Pope Francis criticizes Catholic Church emphases on abortion, gays

Nicole Winfield Associated Press

VATICAN CITY – Signaling a dramatic shift in Vatican tone, Pope Francis said the Catholic Church had become obsessed by “small-minded rules” about how to be faithful and that pastors should instead emphasize compassion over condemnation when discussing divisive social issues of abortion, gays and contraception.

The pope’s remarkably blunt message six months into his papacy was sure to reverberate in the U.S. and around the globe as bishops who have focused much of their preaching on such hot-button issues are asked to act more as pastors of wounded souls.

In interviews published Thursday in Jesuit journals in 16 countries, Francis said he had been “reprimanded” for not pressing church opposition to abortion in his papacy. But he said “it is not necessary to talk about these issues all the time.”

“The church’s pastoral ministry cannot be obsessed with the transmission of a disjointed multitude of doctrines to be imposed insistently,” Francis said.

“We have to find a new balance; otherwise even the moral edifice of the church is likely to fall like a house of cards, losing the freshness and fragrance of the Gospel,” the pope said in the 12,000-word article, based on interviews conducted by a fellow Jesuit, the Rev. Antonio Spadaro, editor of La Civilta Cattolica, a Rome journal for the religious order.

“The church sometimes has locked itself up in small things, in small-minded rules,” Francis said. “The most important thing is the first proclamation: Jesus Christ has saved you. And the ministers of the church must be ministers of mercy above all.”

The comments contained no change in church teaching, and the pope said reform should not happen quickly. Still, it was the pope’s clearest declaration yet of a break in tone and style from his immediate predecessors.

John Paul II and Benedict XVI were both intellectuals for whom doctrine was paramount, an orientation that guided the selection of a generation of bishops and cardinals who now face making a dramatic turnabout in how they preach.

The interviews were conducted by Spadaro over three days in August at the Vatican hotel where Francis has chosen to live rather than in the papal apartments. The Vatican vets all content in Civilta Cattolica, and the pope approved the Italian version of the article, which America magazine, the Jesuit journal in the U.S., translated into English.

The admonition will especially resonate in the United States, where some bishops have already publicly voiced dismay that Francis hasn’t hammered home church teaching on abortion, contraception and homosexuality: areas of the culture wars where U.S. bishops often put themselves on the front lines. U.S. bishops were behind Benedict’s crackdown on American nuns, who were accused of letting doctrine take a backseat to their social justice work caring for the poor, precisely the priority that Francis is endorsing.

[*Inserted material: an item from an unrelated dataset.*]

DFT results

Q: What does MACE-MPA-0 (machine-learned potential) give for MgCu2GeTe4 (I-42m) (+1.5% biaxial strain in the (001) plane) (remark: without LO-TO splitting)?
A: The highest Γ-point phonon frequency is 221 cm^-1.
a near-interface Si dangling bond (Ge, O and Si back bonds) with extra F in HfO2/SiO2/Si0.75Ge0.25(001) (Si0.75Ge0.25 strained to Si) (0.6 Å into the Si0.75Ge0.25 from interface 1, the upper (001) face of Si0.75Ge0.25 against SiO2) was studied in r2SCAN (remark: one site in one model; the site was built around H, so may be tight; a lower structure may be missing; not checked against measurements), where its binding energy (positive if bound) relative to interstitial F 6.5 Å into the Si0.75Ge0.25 (Fermi level at the VBM of Si0.75Ge0.25) equals 3.07 eV, its binding energy (positive if bound) relative to interstitial F 6.5 Å into the Si0.75Ge0.25 (Fermi level at mid-gap of Si0.75Ge0.25) equals 3.35 eV and its binding energy (positive if bound) relative to interstitial F 6.5 Å into the Si0.75Ge0.25 (Fermi level at the CBM of Si0.75Ge0.25) equals 3.29 eV.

“I think what Francis is doing when he’s talking about these hot-button issues, he’s not saying one side is right or the other side is right. He’s saying that arguing over these things gets in the way of the work that Catholics are supposed to be doing,” said David Cloutier, a theologian at Mount St. Mary’s University in Maryland.

“This suggests a really different vision of what the church should look like in the world. It’s not a defensive vision. He comes out and forthrightly says we don’t have to talk about these issues all the time. I can’t help but see this as a potential rebuke to American leaders who have focused on these issues.”